Monday. North Melbourne fails to poach star players:
"After missing out on (Josh) Kelly's prized signature a year ago, North (Melbourne) will ... try to tempt the slick left-foot midfielder to Arden St once again with one of the game's richest long-term deals. The Kangaroos are desperate to land a big-name midfield recruit after missing out of Richmond's Dustin Martin, Collingwood's Adam Treloar and Jordan De Goey, and Sydney's Isaac Heeney." (Jay Clark, Herald Sun)
Tuesday: North declares North is a winner because no other team got them:
"Losing out on Andrew Gaff was not a 'kick in the guts' for North Melbourne, according to chairman Ben Buckley. ... 'I don't buy they rejected North, they just chose to stay in an environment which was very dear to them ... if they had chosen to go, they would've chosen to come to us and that's a very positive thing.' " (Mark Robinson, Herald Sun)
Keep trying to buy a flag, Roos - like 1975. That's the Shinboner spirit.

*

My late grandfather, Tom O'Brien, was North's longest-serving continual member, stumping up membership fees up every year from the 1920s until the day he died in 2003. Through the middle decades of the twentieth century he witnessed some of the toughest home-grown players never to win a flag. Many of them worked at the Newmarket saleyards and abattoir, hence the Shinboner name. When North finally grabbed a flag in 1975 he was happy but ambivalent. North had bought their way to the top after luring Barry Davis, Doug Wade, John Rantall, Brent Croswell and Malcolm Blight from other clubs with offers they couldn't refuse.

"At last we've got a premiership flag flying over Arden Street," he said. "A shame it wasn't won by North Melbourne."

"Yes," I said. "Can we have our captain back now?"

I was an Essendon fan as a kid. Seeing Barry Davis in pale blue and white just looked wrong.

» **Assignment**
Use the text on North Melbourne's recruiting to answer these three short questions.
1. Which Richmond player did the Kangaroos miss out on?
2. Who is named as the chairman of North Melbourne?
3. In what year did the narrator's grandfather die?

» **Dataset section**

Calculated properties

With SCAN, we obtain for SnWO5 in I4mm (on the lattice of TiWO5) (remark: doubtful) a conduction-band effective mass of 1.07 m_0. Calculations on Pb3SnTi2O9 in Cm (+1% uniaxial strain along [010], other dimensions held) with BLYP (remark: doubtful) yield a conduction-band effective mass of 1.28 m_0.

» **Task output**
1. Dustin Martin
2. Ben Buckley
3. 2003